So Anthony Bourdain the enfant terrible of the celebrity chef world lashed out at repeat victims: the Food Network stable of stars – specifically Paula Deen, Rachael Ray, Sandra Lee and Guy Fieri. Bourdain’s contempt and disdain for the cable TV personalities is nothing new. He seems to pride himself on loathing folks like Ray or Lee whose culinary skills are questionable.
With Deen, his beef (no pun intended) was her extravagant love of calories, butter, batter and all things fattening that contribute to the growing obesity population in the United States. This is a very serious problem in our country that overlaps with socio-economic and racial issues as well. Bourdain’s ire at Deen’s push for food that is obviously unhealthy could be seen as something admirable.
Or, he could be seen as a mean old grouch.
Don’t get me wrong – I love Anthony Bourdain’s crazy show No Reservations, and own the DVD’s and watch them like crazy (though I find the scripted “jokey” parts of the show to be really lame and hokey). I also read his books and except for the novels (which are pretty terrible), he’s an amazing food and travel writer – one of the best books I’ve ever read is A Cook’s Tour. Bourdain is exactly the kind of celebrity chef that’s needed on cooking television – his no-nonsense demeanor, coupled with his obvious love of food (not to mention the research his team does in preparation for a show) makes for fantastic television.
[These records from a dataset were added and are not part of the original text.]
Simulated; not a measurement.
{"formula": "KBiCl6", "space_group": "P1", "property": "band gap", "method": {"name": "HSE06, without phonons or spin–orbit coupling, but for the values that name the coupling", "program": "dft", "known_error": "In our tests on 56 compounds of Tl, Pb or Bi, HSE06 without spin–orbit coupling missed the measured gap by 0.5 eV on average, and was usually too wide."}, "notes": ["The change that spin–orbit coupling makes to the gap is from HSE06 made self-consistent with it.", "In our tests on 16 gaps under 4 eV, HSE06 with the coupling was 0.2 eV narrower than measured on average, and it can be 1 eV narrower in an ionic crystal.", "Coordinates of k are in the reciprocal axes of the conventional cell.", "The remaining notes are on the crystal's structure and ground state.", "DFT overbinds the Cl₃⁻ ion. In our test of the free ion, Cl⁻ and Cl₂ bind by 1.07 eV in CCSD(T), but by 1.50 in r²SCAN and 1.29 in HSE06. So a crystal that holds it can seem more stable than it is, by about that difference for each ion. In our tests on three salts of Br₃⁻ and I₃⁻, which are measured from the solid halogens, r²SCAN and HSE06 differed by under 0.1 eV, against 0.6 to 0.7 for those of F₃⁻."], "caution": "The crystal's structure or ground state is in some doubt; see the notes after the results.", "values": {"band_gap_eV": 3.06, "gap_type": "indirect, but nearly direct", "valence_top_at": "zone-boundary point k = (0.5, 0, 0.5)", "conduction_bottom_at": "zone-boundary point k = (0, 0.5, 0)", "least_direct_gap_eV": 3.09, "least_direct_gap_at": "zone-boundary point k = (0.5, 0, 0.5)", "band_gap_with_spin_orbit_eV": 2.81, "gap_type_with_spin_orbit": "indirect", "least_direct_gap_with_spin_orbit_eV": 2.94}, "structure": {"cell": {"a": 4.895, "b": 6.427, "c": 7.728, "alpha": 74.14, "beta": 83.27, "gamma": 83.22}, "sites": [["K", "1a", 0, 0, 0], ["Bi", "1a", 0.5793, 0.3616, 0.4176], ["Cl", "1a", 0.0294, 0.5941, 0.3445], ["Cl", "1a", 0.3724, 0.3471, 0.7614], ["Cl", "1a", 0.4706, 0.0967, 0.2384], ["Cl", "1a", 0.576, 0.6608, 0.009], ["Cl", "1a", 0.8919, 0.0496, 0.5879], ["Cl", "1a", 0.945, 0.5263, 0.8828]], "relaxed_in": "r²SCAN+rVV10", "starting_structure": "a calculated one from the Open Quantum Materials Database"}, "ground_state": {"method": "r²SCAN+rVV10", "program": "dft", "energy_above_hull_meV_per_atom": 89, "band_gap_eV": 2.34, "band_gap_with_spin_orbit_eV": 2.17, "magnetic_order": "none"}, "notes_on_the_results": {"notes": ["The remaining notes are on the crystal's structure and ground state.", "Started from a learned potential's guess instead, DFT relaxes the crystal into another form, with space group P2/m and 29.32 Å³ per atom, which is 40 meV per atom lower, and which the energy above the hull doesn't count."]}, "run_times": {"this_property": ["HSE06 single point with band energies, 2 runs (8 atoms): 14 s (18 k-points, bands at 3 k-points) and 27 s (45 k-points, bands at 10 k-points) on 16 vCPUs (Intel Xeon).", "HSE06+SOC single point with band energies (8 atoms, 18 k-points, bands at 3 k-points): 1.7 min on 16 vCPUs (Intel Xeon).", "Together these used 39 vCPU-minutes."]}}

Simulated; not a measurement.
{"formula": "Y3NiPd2In3", "space_group": "P-62m", "property": "electric field gradients and quadrupole couplings", "method": {"name": "r²SCAN", "program": "our DFT code", "known_error": "In our tests on 74 crystals, 83 quadrupole couplings of various elements lay typically 10% from the measured ones, and within 25% four times in five, though small ones can be far off."}, "notes": ["The gradients are for atoms at rest. Vzz is the tensor's principal value of largest size. A coupling is the size of eQVzz/h, for the isotope's tabulated quadrupole moment Q (Stone, IAEA, INDC(NDS)-0833, 2021).", "Spin–orbit coupling is left out, which can move the gradients at and beside In. In our tests it moved some heavy elements' by next to nothing, and Bi's in Bi₂Se₃ by over half.", "The gradient at Pd is what is left of large parts that cancel. In our repeats of gradients over 0.3 × 10²¹ V/m² that passed our other checks, our DFT code's and VASP's sizes differed by over a quarter at 3 of 36 sites of Pd and 12 of 55 of Pt.", "The gradient at Ni is less sure than the known error says. In our repeats of gradients over 0.3 × 10²¹ V/m² that passed our other checks, our DFT code's and VASP's sizes differed by over a quarter at 17 of 48 sites of Ni and 12 of 44 of Ir, against 4% of all others."], "caution": "Some of these results are doubtful; see the notes after them.", "structure": {"cell": {"a": 7.636, "c": 3.765}, "sites": [["Y", "3f", 0.4081, 0, 0], ["Ni", "1a", 0, 0, 0], ["Pd", "2d", "1/3", "2/3", 0.5], ["In", "3g", 0.7521, 0, 0.5]], "relaxed_in": "r²SCAN", "starting_structure": "a guess, made by putting other elements into another crystal's structure, and relaxing or resizing it with learned potentials"}, "values": {"sites": {"Y": {"Vzz_1e21_V_per_m2": 2.27, "asymmetry": 0.34}, "Ni": {"Vzz_1e21_V_per_m2": 3.1, "asymmetry": 0.0, "isotope": "61Ni", "quadrupole_coupling_size_MHz": 12.1, "highest_NQR_line_MHz": 6.07}, "Pd": {"Vzz_1e21_V_per_m2": 14.0, "asymmetry": 0.0, "isotope": "105Pd", "quadrupole_coupling_size_MHz": 223, "highest_NQR_line_MHz": 66.9}, "In": {"Vzz_1e21_V_per_m2": -3.18, "asymmetry": 0.45, "Vzz_axis": "at right angles to c", "isotope": "115In", "quadrupole_coupling_size_MHz": 59.4, "highest_NQR_line_MHz": 9.74}}}, "ground_state": {"method": "r²SCAN", "program": "our DFT code", "energy_above_hull_meV_per_atom": 0, "magnetic_order": "none"}, "notes_on_the_results": {"notes": ["At In, a coarser mesh of k-points changes the gradient by 7%.", "By Löwdin's projections, In's p orbital along the axis of Vzz holds 0.88 electrons, and the two across it 0.79 each on average. These counts move charge from anions to cations, so they compare only between sites with like neighbours, and to about 0.03 electron. In our tests an imbalance of under 0.2 electron followed the gradient poorly.", "At Y, Ni and Pd, a coarser mesh of k-points may change the gradient by up to a quarter, or by 0.04 × 10²¹ V/m² where it is small."]}, "run_times": {"this_property": ["Our DFT code, r²SCAN single point with electric field gradients (9 atoms, 2,662 k-points): 27 s on 16 vCPUs (AMD EPYC).", "Our DFT code, r²SCAN single point with electric field gradients (9 atoms, 1,377 k-points): 52 s on 4 vCPUs (AMD EPYC).", "Our DFT code, r²SCAN single point (9 atoms, 637 k-points): 40 s on 4 vCPUs (AMD EPYC).", "Together these used 13 vCPU-minutes."]}}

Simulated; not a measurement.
{"formula": "NaSn2IBr4", "space_group": "C2/m", "property": "band gap", "method": {"name": "HSE06, without phonons or spin–orbit coupling, but for the values that name the coupling", "program": "dft", "known_error": "In our tests on 31 oxides and halides of Zn, Cd, Ga, In, Ge, Sn or Sb, HSE06's gap was nearly always narrower than the measured one, by 0.55 eV on average."}, "notes": ["The change that spin–orbit coupling makes to the gap is from HSE06 made self-consistent with it.", "Coordinates of k are in the reciprocal axes of the conventional cell."], "values": {"band_gap_eV": 2.93, "gap_type": "direct", "valence_top_at": "zone-boundary point k = (0, 0, 0.5)", "conduction_bottom_at": "zone-boundary point k = (0, 0, 0.5)", "least_direct_gap_eV": 2.93, "band_gap_with_spin_orbit_eV": 2.74, "gap_type_with_spin_orbit": "indirect, but nearly direct", "least_direct_gap_with_spin_orbit_eV": 2.76}, "structure": {"cell": {"a": 13.633, "b": 4.193, "c": 9.287, "beta": 114.07}, "sites": [["Na", "2a", 0, 0, 0], ["Sn", "4i", 0.1911, 0, 0.7293], ["I", "2d", 0, 0.5, 0.5], ["Br", "4i", 0.1753, 0, 0.3144], ["Br", "4i", 0.3701, 0, 0.0533]], "relaxed_in": "r²SCAN+rVV10", "starting_structure": "a calculated one from the Alexandria database"}, "ground_state": {"method": "r²SCAN+rVV10", "program": "dft", "energy_above_hull_meV_per_atom": 30, "band_gap_eV": 2.49, "band_gap_with_spin_orbit_eV": 2.33, "magnetic_order": "none"}, "notes_on_the_results": {"notes": ["The conduction bands are as low at the zone-boundary point k = (1, 0, 0), to within 0.01 eV."]}, "run_times": {"this_property": ["HSE06 single point with band energies, 2 runs (8 atoms): 14 s (24 k-points, bands at 1 k-point) and 19 s (54 k-points, bands at 7 k-points) on 16 vCPUs (Intel Xeon).", "HSE06+SOC single point with band energies (8 atoms, 24 k-points, bands at 1 k-point): 48 s on 16 vCPUs (Intel Xeon).", "Together these used 22 vCPU-minutes."]}}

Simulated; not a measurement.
{"formula": "YFe2Ni", "space_group": "R-3m", "property": "electric field gradients and quadrupole couplings", "method": {"name": "r²SCAN", "program": "our DFT code", "known_error": "In our tests on 74 crystals, none a known magnet or with a U, 83 quadrupole couplings lay typically 10% from the measured ones, but small ones can be far off, and in four salts with nearly degenerate d orbitals Fe's Mössbauer splittings were mostly 1.6 to 3 times too large."}, "notes": ["The gradients are for atoms at rest. Vzz is the tensor's principal value of largest size. A coupling is the size of eQVzz/h, for the isotope's tabulated quadrupole moment Q (Stone, IAEA, INDC(NDS)-0833, 2021). A site's number counts its element's sites in the structure's order.", "The gradients are those of the magnetic state, whose order, uneven filling of the orbitals or slight distortion can give a site a gradient or an asymmetry that the structure's symmetry forbids. Where it makes a site's atoms differ, the largest is given. An NQR line leaves out the hyperfine field of that order, which would split it.", "The remaining notes are on the crystal's structure and ground state.", "r²SCAN puts the magnetic metals Cr, Fe and Co too low in energy beside many of their compounds, so one that has been made can seem unstable, most of all where that element is among its competing phases.", "r²SCAN can give a metal moments that are too large, or that the real one lacks, and can choose the wrong order."], "caution": "Some of these results are doubtful; see the notes after them.", "structure": {"cell": {"a": 5.06, "c": 24.97}, "sites": [["Y", "3a", 0, 0, 0], ["Y", "6c", 0, 0, 0.1419], ["Fe", "18h", 0.1673, 0.8327, 0.2521], ["Ni", "3b", 0, 0, 0.5], ["Ni", "6c", 0, 0, 0.3319]], "relaxed_in": "r²SCAN", "starting_structure": "a calculated one from the Open Quantum Materials Database"}, "values": {"sites": {"Y1": {"Vzz_1e21_V_per_m2": 5.94, "asymmetry": 0.0}, "Y2": {"Vzz_1e21_V_per_m2": -3.63, "asymmetry": 0.0}, "Fe": {"Vzz_1e21_V_per_m2": -5.7, "asymmetry": 0.38}, "Ni1": {"Vzz_1e21_V_per_m2": -2.4, "asymmetry": 0.0, "Vzz_axis": "along c", "isotope": "61Ni", "quadrupole_coupling_size_MHz": 9.41, "highest_NQR_line_MHz": 4.7}, "Ni2": {"Vzz_1e21_V_per_m2": -1.08, "asymmetry": 0.0, "Vzz_axis": "along c", "isotope": "61Ni", "quadrupole_coupling_size_MHz": 4.21, "highest_NQR_line_MHz": 2.11}}}, "ground_state": {"method": "r²SCAN", "program": "our DFT code", "energy_above_hull_meV_per_atom": 98, "magnetic_order": "ferromagnetic"}, "notes_on_the_results": {"notes": ["At Ni2, a coarser mesh of k-points changes the gradient by 6%.", "By Löwdin's projections, Ni1's d orbitals hold 8.77 electrons, and dxy + dx²−y² − (dxz + dyz)/2 − dz² is +0.08, with z along the axis of Vzz; Ni2's d orbitals hold 8.82 electrons, and dxy + dx²−y² − (dxz + dyz)/2 − dz² is +0.15, with z along the axis of Vzz. These counts move charge from anions to cations, so they compare only between sites with like neighbours, and to about 0.03 electron. A positive imbalance makes Vzz more positive, but uneven p orbitals, which aren't counted, often outweigh it.", "The gradient at Ni1 and Ni2 is less sure than the known error says. In our repeats of gradients over 0.3 × 10²¹ V/m² that passed our other checks, our DFT code's and VASP's sizes differed by over a quarter at 17 of 48 sites of Ni and 12 of 44 of Ir, against 4% of all others.", "At Y1, Y2 and Fe, a coarser mesh of k-points may change the gradient by up to a quarter, or by 0.04 × 10²¹ V/m² where it is small."]}, "run_times": {"this_property": ["Our DFT code, r²SCAN single point with electric field gradients, 2 runs (12 atoms, spin-polarised): 34 s (500 k-points) and 74 s (1,323 k-points) on 16 vCPUs (Intel Xeon).", "Our DFT code, r²SCAN single point (12 atoms, 500 k-points, spin-polarised): 22 s on 16 vCPUs (AMD EPYC).", "Together these used 35 vCPU-minutes."]}}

But then again, I also love me some Paula Deen. The woman loves butter, need I say more? I’ve watched her show as well and even if her recipes sometimes make my heart hurt just from watching them being made, I get what she’s doing. A lot of her food is Southern cooking or soul food and it’s a cultural thing – a very American slice of culture, and on a country that’s kinda low on home-grown culture, American cuisine should be celebrated. And in Deen’s defense, sometimes (rarely, but sometimes), if something is very rich even for her standards, she’ll let the audience know that her food isn’t for “everyday.”
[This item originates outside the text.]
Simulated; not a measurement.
{"formula": "RbVO3", "space_group": "Pbcm", "property": "band gap under pressure", "method": {"name": "r²SCAN, from cells of slightly less and more volume with the shape and atoms relaxed, at 0 K", "program": "dft", "known_error": "In our tests of r²SCAN on nine mostly stiff crystals without moments, the gap's dE/d ln V was on average 1.0 eV from the measured one and its dE/dP 7 meV per GPa, though a soft crystal's error per GPa can be many times that."}, "notes": ["The remaining notes are on the crystal's structure and ground state.", "In a chromate or an alkali metal's vanadate, the gap in r²SCAN can be too wide, as four were by 15 to 23% in our tests."], "caution": "Some of these results are doubtful; see the notes after them.", "structure": {"cell": {"a": 5.303, "b": 11.381, "c": 5.702}, "sites": [["Rb", "4d", 0.068, 0.1009, 0.25], ["V", "4d", 0.4666, 0.8346, 0.25], ["O", "4c", 0.4318, 0.25, 0], ["O", "4d", 0.1579, 0.8497, 0.25], ["O", "4d", 0.3975, 0.4633, 0.25]], "relaxed_in": "r²SCAN", "starting_structure": "a measured one from the Crystallography Open Database"}, "values": {"gap_slope_with_pressure_meV_per_GPa": 13.8, "gap_slope_with_log_volume_eV": -0.39, "least_direct_gap_slope_with_log_volume_eV": -0.43, "hydrostatic_bulk_modulus_GPa": 28.2}, "measured": ["Measured: bulk modulus 42.9 GPa (single crystal, isothermal, linear P-V fit, single-crystal XRD).", "Measured: bulk modulus 42.9 GPa (single crystal, linear P-V fit, diamond-anvil single-crystal XRD)."], "ground_state": {"method": "r²SCAN", "program": "dft", "energy_above_hull_meV_per_atom": 0, "band_gap_eV": 3.45, "magnetic_order": "none"}, "notes_on_the_results": {"notes": ["With 2% less and more volume (steps of 0.02 in ln V), and the shape and atoms relaxed, the pressure changes by +0.60 and −0.53 GPa, which is a bulk modulus of 28.2 GPa. Each 1% of volume changes a by 0.46%, b by 0.39% and c by 0.14%.", "The r²SCAN gap changes by +8 meV when squeezed and by −7 meV when stretched, so dE/d ln V is −0.39 eV and dE/dP is 13.8 meV per GPa.", "The least direct gap changes by +9 meV when squeezed and by −8 meV when stretched, so its dE/d ln V is −0.43 eV and its dE/dP is 15.1 meV per GPa.", "A slope of under 1 eV in the volume is within the method's error, so even its sign is unsure.", "The remaining notes are on the crystal's structure and ground state.", "Learned potentials relaxed some other structures of this formula and put them higher, and DFT didn't calculate them, so one may still be lower."]}, "run_times": {"this_property": ["r²SCAN relaxation in a fixed cell, 6 runs (20 atoms, 120 k-points): from 14 s (3 steps) to 26 s (6 steps) on 16 vCPUs (AMD EPYC), summing to 2.1 min.", "r²SCAN single point with band energies, 3 runs (20 atoms, 24 k-points): from 7 s (bands at 35 k-points) to 9 s (bands at 38 k-points) on 16 vCPUs (AMD EPYC), summing to 23 s.", "Together these used 40 vCPU-minutes."]}}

I think Bourdain should criticize the way we eat, the way we market food, the way we feed our kids and the way we raise/grow our food. But there’s a way to do it without sounding really mean. And Paula Deen? She’s like someone’s lovely aunt, and sort of an easy target. His peppery assessments of Ray, Bobby Flay or Guy Fieri don’t as mean because Deen’s public persona of a kind, loving mother makes it seem like Bourdain’s being a bully.
I won’t declare a winner, because obviously both of them are winners. Dean gets to do the talk-show rounds, rally her soccer mom army and raise her ratings, while to Bourdain’s hipster and punk-rock Epicureans, he’ll always remain a lovable iconoclast.